You count the curse words you use, you lower the accent, brighten the shine on phrases that feel more suitable for coffee pot, water cooler decor, that fit the narrative of the office. I am acutely aware of the cleaning lady who does not speak english very well; because my mother washed the backs, arms, legs and buttocks of men and women who could perhaps pay her salary in a day, for years. I am first generation American. My mother did not know what code switching meant in theory, but I knew the difference between Uncle Vincent on the phone, and Con Edison, or Ms. Van and Cablevision. The education that happens when you leave the comfort of the walls and corners may be greater than any campus, greater than any boarding school that your nephew may go to.


My nephew is in a boarding school in Maine, in a world where snow falls freely and still will remain pristine after it subsides, and students his age rode horses they probably owned prior to having the option to ride one, as mentioned in my nephew’s “Welcome” packet. I am happy for him, and happy for those students, students who have a leg up and who will not be judged by their first names, but merely on the basis of their GPA’s. I tell him about the conversations that he will not understand, because money is a new level of conversation he is not well versed in (yet). Because money advances you to a place where code switching is not a topic brought up in their circles. Even a Ben Carson with money, even a Jay Z with new money now, knows what the Warren Buffet’s and Bill Gates’ of the world will never understand. His skin, the lightness of it, affords him a certain kind of privilege that I try to make him aware of, and I try and keep a healthy dialog with him about the guise of what the media tells him being Black means, and what its actual definition is when he walks into the world. He will be surrounded by boys in sturdy crisp polos, with many his age who may have parents who paid their children’s yearly tuition fee flat out, literally out of pocket perhaps, with no need to worry or penny pinch or plan, or at least, plan to the extent that ones who come from a certain level of inherent access plan when plotting estate divisions and property taxes.

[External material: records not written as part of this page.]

Compound & Symmetry & System & Method & Remark & Result & lab value \\
\hline
MnBi$_{2}$Te$_{4}$ & - & 2D sheet, parallel-stacked bilayer with Te directly above non-interfacial Te & PBE+D3(BJ) & - & computed electronic band gap 0.4 eV & - \\
WMoSe2S2 & P-6m2 & 2 + 2 superlattice & rev-vdW-DF2 & - & hole eff. mass (directional harmonic avg.) 0.815 m_e & - \\
cubic BaTiO3 & Pm-3m & - & LDA & doubtful & hole eff. mass (directional harmonic avg.) 1.161 m_e & - \\
GeSb$_{2}$Se$_{4}$ & - & 2D sheet & rev-vdW-DF2 & doubtful & IP 5.8 eV & - \\
SrEuTl4 & P-6m2 & 1 + 1 superlattice & PET-OMat-S (machine-learned potential) & - & modulus of rigidity (Hill average) 14.72 GPa; isotropic Young's modulus in the Voigt–Reuss–Hill (VRH) scheme 37.48 GPa; highest phonon frequency at q = 0 for the cell used in the calculation 102.1 1/cm; Poisson's ratio from the Hill-averaged bulk and shear moduli 0.274; polycrystalline longitudinal sound velocity 2.273 km s⁻¹; shear sound speed (polycrystalline) 1.269 km s⁻¹ & - \\
Al2AsP & Pmmm & 3 + 3 superlattice & GFN1-xTB (tight binding) & - & bulk modulus 88 GPa & - \\
zirconium disulphide & - & 2D sheet, parallel-stacked bilayer with S directly above non-interfacial S & HSEsol & - & EA 5.2 eV & - \\
KLiTa2O6 & R3 & - & PBEsol & - & enthalpy of formation -2.7 eV per atom & - \\
TiVCN & P4/mmm & - & SCAN & - & DOS within ~0.4 eV of E$_{F}$ 0.510 states/eV per atom & - \\
orthorhombic NaLiBi$_{2}$Te$_{4}$ & Pmma, no. 51 & 2:2 superlattice & PET-OMat-S (machine-learned potential) & - & volume 32 Å³/atom & - \\
HfZrCl8 & P2 & 1 + 1 superlattice & PBE+D3(BJ) & - & volume 27 Å³/atom & - \\
monoclinic Ta$_{2}$TiCN$_{2}$ & Pm, no. 6 & - & r2SCAN & - & volume 11 Å³/atom & - \\
platinum(IV) selenide & - & 2D sheet & PBE+D3(BJ) & - & IP 5.6 eV & - \\
WS2 & - & sheet, two layers, turned 180°, S over S & r2SCAN & - & IP 5.7 eV & - \\
hexagonal molybdenum mononitride & P6$_{3}$/mmc, no. 194 & - & PBE & - & volume 10 Å³/atom & MoN (P63mc): volume 10.01 Å³/atom (diffraction) \\
InGaSeTe & - & 2D sheet, bilayer, 180° twist, Se above a hollow site & PBE+D4 & doubtful & IP 4.8 eV & - \\
In$_{2}$TeSe & - & 2D sheet, parallel bilayer, Se-on-Te stacking & r2SCAN & doubtful & EA 4.0 eV & - \\
InGaS$_{2}$ & - & 2D sheet, 180°-twisted bilayer, S-on-In stacking & PET-OMat-S+D3(BJ) (machine-learned potential) & - & interlayer binding energy of the bilayer 0.292 J m-2 & - \\
trigonal silver gallium ditelluride & P3m1, no. 156 & - & PBEsol & - & volume 30 Å³/atom & AgGaTe2 (I-42d): volume 29.51 Å³/atom (diffraction) \\
tetragonal FePdNiPt & P4/mmm, no. 123 & 2:2 superlattice & PBEsol & - & mass per unit volume 13.17 g/cc; mean nearest-neighbour distance 2.592 Å; lattice parameter along the a axis 3.781 Å; c-axis length 14.68 Å; average bond length from Ni to its 12 closest atoms 2.588 Å; average bond length from Pt to its 12 closest atoms 2.710 Å & - \\
BiSbSeTe$_{2}$ & - & 2D sheet, parallel bilayer, Te-on-Se stacking & HSE03 & doubtful & EA 4.4 eV & - \\
Ta$_{2}$SiS$_{2}$ & - & 2D sheet, parallel bilayer, S-on-Si stacking & PBE+D3(BJ) & - & lattice parameter along the a axis 3.504 Å; mean nearest-neighbour distance 2.503 Å; separation of the outermost nuclei along the surface normal 14.50 Å; spacing d between monolayer centers in the bilayer 8.586 Å & - \\
A15 Ta$_{3}$Sn & - & - & WC & - & computed electronic band gap 0.0 eV & band gap 0 eV (A15, a metal, no gap) \\
Cd2Pb2SSeTe2 & Pm & 1 + 1 superlattice & HSE06 & - & computed electronic band gap 0.8 eV & - \\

There are places where know-how and the embrace of my hood ethos comes in handy, particularly when in the vicinity of those who want to eat of the culture but do not want to be of it; those that wish to obtain the benefits of involving and attaching their namesakes to the culture, but abstain from taking the time to learn of why the culture matters to the persons who are the creators of it, who make the bread and butter, their earnings and livelihoods from it. They love my knack for making the work pliable, simple to dissect for the laymen; taking syllables, talking through the notes that live like the pinches of flavor that sit in the wines they covet, tackling cores of issues — they love it and use it for debates and lectures, and yearn for how they can lean further into the surface of the dramas I write about. I color the lines for people, I make it easy to digest. The pieces are there for them, the “them” being anyone who benefits from the words, the writings. And I recognize how my use of the code allows others to feel like they are a part of the conversation, that they know how it feels to have to shift your words around for others. Because, in the end, all any of us want is to be accepted. We all want to be in on the parade, in on the secret. The switch, the valve that gets pulled when the audience changes, is a delicate dance, a dance some are all too familiar with. Learn this fast, I will probably tell my nephew, or someone will teach it to you who doesn’t look like him or me. And that is a lesson I wish on no one.